## Task to complete
Each line of the data below from the one holding "Au 3.299 0.991 11.795" to the one holding "Au 4.258 2.806 11.797", inclusive, is to be reproduced exactly; no other line belongs in the answer.

══ Provided information ══

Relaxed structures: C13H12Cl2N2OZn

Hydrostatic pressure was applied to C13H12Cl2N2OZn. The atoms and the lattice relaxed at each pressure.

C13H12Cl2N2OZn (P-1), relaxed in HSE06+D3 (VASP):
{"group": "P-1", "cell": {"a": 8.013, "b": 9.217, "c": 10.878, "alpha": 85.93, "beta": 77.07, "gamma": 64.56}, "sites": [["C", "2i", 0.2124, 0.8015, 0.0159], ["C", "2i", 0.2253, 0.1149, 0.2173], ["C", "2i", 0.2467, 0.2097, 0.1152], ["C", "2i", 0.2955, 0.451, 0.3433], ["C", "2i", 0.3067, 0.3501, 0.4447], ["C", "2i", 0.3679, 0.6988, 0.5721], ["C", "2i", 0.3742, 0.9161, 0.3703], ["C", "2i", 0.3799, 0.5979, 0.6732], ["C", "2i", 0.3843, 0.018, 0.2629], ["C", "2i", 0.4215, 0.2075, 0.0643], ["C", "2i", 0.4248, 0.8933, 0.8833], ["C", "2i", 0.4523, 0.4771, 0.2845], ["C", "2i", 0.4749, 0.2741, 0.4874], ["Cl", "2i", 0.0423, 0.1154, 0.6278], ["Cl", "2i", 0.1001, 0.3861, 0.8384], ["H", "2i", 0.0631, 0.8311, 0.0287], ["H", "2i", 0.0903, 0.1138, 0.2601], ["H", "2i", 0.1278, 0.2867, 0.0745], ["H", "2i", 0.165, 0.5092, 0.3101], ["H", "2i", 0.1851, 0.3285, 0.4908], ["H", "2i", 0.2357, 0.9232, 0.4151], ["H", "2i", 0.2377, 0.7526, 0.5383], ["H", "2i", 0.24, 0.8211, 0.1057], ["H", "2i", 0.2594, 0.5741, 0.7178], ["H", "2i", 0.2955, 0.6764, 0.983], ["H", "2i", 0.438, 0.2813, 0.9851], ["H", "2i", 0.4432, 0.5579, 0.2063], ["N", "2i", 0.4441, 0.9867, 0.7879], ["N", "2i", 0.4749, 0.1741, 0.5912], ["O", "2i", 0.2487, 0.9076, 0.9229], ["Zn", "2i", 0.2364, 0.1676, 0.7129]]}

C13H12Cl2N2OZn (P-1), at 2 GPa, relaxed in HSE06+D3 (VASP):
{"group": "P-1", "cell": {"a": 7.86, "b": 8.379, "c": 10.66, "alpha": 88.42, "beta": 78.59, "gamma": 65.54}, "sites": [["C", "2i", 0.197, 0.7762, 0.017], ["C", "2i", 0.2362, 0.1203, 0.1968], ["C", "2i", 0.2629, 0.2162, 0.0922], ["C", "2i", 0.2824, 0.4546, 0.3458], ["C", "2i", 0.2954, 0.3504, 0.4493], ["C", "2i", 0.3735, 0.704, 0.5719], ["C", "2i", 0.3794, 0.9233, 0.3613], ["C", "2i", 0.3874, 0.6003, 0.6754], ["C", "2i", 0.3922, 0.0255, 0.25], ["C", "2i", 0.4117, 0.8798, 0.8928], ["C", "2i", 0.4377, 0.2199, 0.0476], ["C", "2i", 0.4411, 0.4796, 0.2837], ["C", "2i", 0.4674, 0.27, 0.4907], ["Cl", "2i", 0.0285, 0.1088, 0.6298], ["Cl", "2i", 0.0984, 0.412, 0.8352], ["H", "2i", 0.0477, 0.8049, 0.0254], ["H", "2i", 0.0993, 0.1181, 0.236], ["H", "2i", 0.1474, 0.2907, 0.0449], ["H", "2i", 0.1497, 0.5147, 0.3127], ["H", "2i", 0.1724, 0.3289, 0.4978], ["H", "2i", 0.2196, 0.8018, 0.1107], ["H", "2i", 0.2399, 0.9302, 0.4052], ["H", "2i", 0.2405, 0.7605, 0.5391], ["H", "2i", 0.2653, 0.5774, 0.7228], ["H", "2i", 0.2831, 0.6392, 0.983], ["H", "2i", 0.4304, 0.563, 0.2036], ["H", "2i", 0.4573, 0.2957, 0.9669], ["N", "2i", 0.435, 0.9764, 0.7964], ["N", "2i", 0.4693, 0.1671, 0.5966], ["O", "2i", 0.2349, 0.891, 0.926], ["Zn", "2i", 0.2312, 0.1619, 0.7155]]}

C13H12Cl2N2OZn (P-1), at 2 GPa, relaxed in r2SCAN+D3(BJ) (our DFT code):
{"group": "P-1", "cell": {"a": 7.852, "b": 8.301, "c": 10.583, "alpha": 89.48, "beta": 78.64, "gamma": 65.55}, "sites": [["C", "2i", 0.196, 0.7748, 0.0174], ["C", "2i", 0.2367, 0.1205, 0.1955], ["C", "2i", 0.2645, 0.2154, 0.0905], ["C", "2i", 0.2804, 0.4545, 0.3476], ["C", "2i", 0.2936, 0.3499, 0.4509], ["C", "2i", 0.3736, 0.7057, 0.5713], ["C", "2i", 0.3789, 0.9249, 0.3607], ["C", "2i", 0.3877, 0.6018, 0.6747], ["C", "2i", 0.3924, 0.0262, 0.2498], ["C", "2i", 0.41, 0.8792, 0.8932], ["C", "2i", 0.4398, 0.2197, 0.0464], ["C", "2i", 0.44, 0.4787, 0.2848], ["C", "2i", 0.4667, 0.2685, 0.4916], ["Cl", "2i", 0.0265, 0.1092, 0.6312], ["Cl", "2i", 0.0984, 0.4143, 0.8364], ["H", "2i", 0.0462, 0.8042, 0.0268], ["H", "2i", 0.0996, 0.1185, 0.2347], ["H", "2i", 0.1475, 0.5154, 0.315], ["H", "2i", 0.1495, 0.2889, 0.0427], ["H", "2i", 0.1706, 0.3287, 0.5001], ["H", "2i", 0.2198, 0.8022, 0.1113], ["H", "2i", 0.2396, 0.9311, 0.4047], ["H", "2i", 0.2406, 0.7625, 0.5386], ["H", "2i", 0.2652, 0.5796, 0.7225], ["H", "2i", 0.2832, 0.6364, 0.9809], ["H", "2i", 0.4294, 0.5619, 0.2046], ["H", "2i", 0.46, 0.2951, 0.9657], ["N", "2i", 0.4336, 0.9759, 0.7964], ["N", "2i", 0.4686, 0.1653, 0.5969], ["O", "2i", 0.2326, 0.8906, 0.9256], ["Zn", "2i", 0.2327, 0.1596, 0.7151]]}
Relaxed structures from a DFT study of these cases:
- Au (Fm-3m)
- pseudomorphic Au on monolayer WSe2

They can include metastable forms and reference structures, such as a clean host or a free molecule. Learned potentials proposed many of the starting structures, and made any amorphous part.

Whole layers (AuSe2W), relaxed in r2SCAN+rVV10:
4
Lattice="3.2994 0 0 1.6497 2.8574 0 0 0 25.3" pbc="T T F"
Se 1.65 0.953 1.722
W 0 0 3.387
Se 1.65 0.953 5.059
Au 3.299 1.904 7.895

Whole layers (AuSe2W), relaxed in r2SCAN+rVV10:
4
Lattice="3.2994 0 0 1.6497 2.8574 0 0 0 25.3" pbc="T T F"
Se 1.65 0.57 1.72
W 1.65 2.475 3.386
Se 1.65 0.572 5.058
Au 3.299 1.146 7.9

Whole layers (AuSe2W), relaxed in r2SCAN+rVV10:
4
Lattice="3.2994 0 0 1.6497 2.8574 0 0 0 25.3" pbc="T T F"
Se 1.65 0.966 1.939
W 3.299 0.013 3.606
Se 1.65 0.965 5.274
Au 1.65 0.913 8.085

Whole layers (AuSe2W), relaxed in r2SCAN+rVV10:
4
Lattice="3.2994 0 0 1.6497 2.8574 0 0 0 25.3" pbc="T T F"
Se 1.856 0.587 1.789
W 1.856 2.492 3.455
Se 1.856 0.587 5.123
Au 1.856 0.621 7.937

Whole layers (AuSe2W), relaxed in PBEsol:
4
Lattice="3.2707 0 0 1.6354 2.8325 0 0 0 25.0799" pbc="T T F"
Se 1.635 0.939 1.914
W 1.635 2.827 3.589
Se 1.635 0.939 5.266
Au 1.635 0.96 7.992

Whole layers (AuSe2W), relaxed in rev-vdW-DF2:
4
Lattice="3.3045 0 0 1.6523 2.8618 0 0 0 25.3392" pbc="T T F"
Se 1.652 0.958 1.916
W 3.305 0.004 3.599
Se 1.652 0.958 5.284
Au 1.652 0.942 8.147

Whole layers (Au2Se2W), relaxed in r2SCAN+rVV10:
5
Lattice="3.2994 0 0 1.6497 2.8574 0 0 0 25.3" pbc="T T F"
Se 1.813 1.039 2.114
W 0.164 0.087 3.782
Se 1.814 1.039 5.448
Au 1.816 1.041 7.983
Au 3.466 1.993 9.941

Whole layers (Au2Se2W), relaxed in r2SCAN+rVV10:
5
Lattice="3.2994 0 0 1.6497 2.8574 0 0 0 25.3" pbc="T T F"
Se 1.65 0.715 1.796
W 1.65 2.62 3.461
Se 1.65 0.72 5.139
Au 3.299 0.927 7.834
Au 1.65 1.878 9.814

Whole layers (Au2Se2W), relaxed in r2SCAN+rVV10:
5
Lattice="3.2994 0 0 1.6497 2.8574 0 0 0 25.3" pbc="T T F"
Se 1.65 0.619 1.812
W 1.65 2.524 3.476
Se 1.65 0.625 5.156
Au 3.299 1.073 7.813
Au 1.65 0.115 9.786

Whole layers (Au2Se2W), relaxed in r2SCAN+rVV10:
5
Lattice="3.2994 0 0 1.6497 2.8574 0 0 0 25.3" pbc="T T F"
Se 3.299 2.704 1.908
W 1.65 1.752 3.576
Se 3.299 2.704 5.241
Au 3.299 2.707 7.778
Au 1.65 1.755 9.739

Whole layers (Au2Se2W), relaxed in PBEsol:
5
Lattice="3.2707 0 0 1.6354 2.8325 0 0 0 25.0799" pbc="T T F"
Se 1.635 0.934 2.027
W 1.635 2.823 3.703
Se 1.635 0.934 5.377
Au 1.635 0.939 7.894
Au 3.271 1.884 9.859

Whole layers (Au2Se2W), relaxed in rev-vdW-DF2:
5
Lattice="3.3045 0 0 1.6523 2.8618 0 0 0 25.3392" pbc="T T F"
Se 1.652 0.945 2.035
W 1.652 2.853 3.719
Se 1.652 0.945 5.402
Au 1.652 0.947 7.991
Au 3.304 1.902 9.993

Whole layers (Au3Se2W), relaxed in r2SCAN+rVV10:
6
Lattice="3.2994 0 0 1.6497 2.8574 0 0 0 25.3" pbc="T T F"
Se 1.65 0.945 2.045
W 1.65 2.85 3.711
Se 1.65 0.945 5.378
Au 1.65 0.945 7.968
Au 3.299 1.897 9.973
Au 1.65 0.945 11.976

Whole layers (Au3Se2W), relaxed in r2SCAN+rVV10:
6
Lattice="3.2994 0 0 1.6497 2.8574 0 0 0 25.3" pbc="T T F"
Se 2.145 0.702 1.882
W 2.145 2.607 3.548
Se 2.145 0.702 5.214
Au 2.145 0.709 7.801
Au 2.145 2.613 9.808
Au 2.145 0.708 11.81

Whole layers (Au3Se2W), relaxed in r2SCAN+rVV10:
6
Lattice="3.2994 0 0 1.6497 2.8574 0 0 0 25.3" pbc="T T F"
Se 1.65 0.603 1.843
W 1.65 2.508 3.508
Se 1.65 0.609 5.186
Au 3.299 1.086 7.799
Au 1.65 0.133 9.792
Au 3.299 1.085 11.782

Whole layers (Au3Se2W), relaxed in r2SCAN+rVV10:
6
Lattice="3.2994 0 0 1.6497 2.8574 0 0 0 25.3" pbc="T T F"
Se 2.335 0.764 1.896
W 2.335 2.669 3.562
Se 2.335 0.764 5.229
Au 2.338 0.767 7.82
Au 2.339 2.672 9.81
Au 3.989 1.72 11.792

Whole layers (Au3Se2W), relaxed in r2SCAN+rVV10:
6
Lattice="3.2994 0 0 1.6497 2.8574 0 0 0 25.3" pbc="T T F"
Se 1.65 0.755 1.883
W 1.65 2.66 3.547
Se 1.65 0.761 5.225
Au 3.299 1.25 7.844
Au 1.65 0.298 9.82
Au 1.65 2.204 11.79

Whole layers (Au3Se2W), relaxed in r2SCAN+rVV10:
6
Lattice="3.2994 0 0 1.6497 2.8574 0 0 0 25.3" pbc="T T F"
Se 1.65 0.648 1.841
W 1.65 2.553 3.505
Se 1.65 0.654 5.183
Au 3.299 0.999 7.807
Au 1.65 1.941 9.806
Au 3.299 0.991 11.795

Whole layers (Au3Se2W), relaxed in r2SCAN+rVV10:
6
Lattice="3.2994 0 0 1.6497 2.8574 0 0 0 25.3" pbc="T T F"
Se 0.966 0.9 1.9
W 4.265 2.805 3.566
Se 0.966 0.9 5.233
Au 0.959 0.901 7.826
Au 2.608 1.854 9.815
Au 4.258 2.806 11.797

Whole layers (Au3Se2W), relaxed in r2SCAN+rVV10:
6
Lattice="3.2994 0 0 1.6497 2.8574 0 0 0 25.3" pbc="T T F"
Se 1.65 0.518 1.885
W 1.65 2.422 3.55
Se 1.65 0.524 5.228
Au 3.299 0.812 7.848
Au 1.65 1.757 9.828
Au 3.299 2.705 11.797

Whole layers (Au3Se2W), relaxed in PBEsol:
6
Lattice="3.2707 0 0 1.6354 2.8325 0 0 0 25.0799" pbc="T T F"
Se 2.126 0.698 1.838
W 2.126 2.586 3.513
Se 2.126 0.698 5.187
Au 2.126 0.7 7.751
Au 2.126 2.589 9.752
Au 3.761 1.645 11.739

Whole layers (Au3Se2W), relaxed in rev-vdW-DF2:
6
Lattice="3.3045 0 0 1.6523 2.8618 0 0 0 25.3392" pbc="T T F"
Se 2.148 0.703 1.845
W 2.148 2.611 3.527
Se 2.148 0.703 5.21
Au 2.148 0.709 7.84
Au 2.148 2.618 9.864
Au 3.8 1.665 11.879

═══

## Exercise response
Au 3.299 0.991 11.795

Whole layers (Au3Se2W), relaxed in r2SCAN+rVV10:
6
Lattice="3.2994 0 0 1.6497 2.8574 0 0 0 25.3" pbc="T T F"
Se 0.966 0.9 1.9
W 4.265 2.805 3.566
Se 0.966 0.9 5.233
Au 0.959 0.901 7.826
Au 2.608 1.854 9.815
Au 4.258 2.806 11.797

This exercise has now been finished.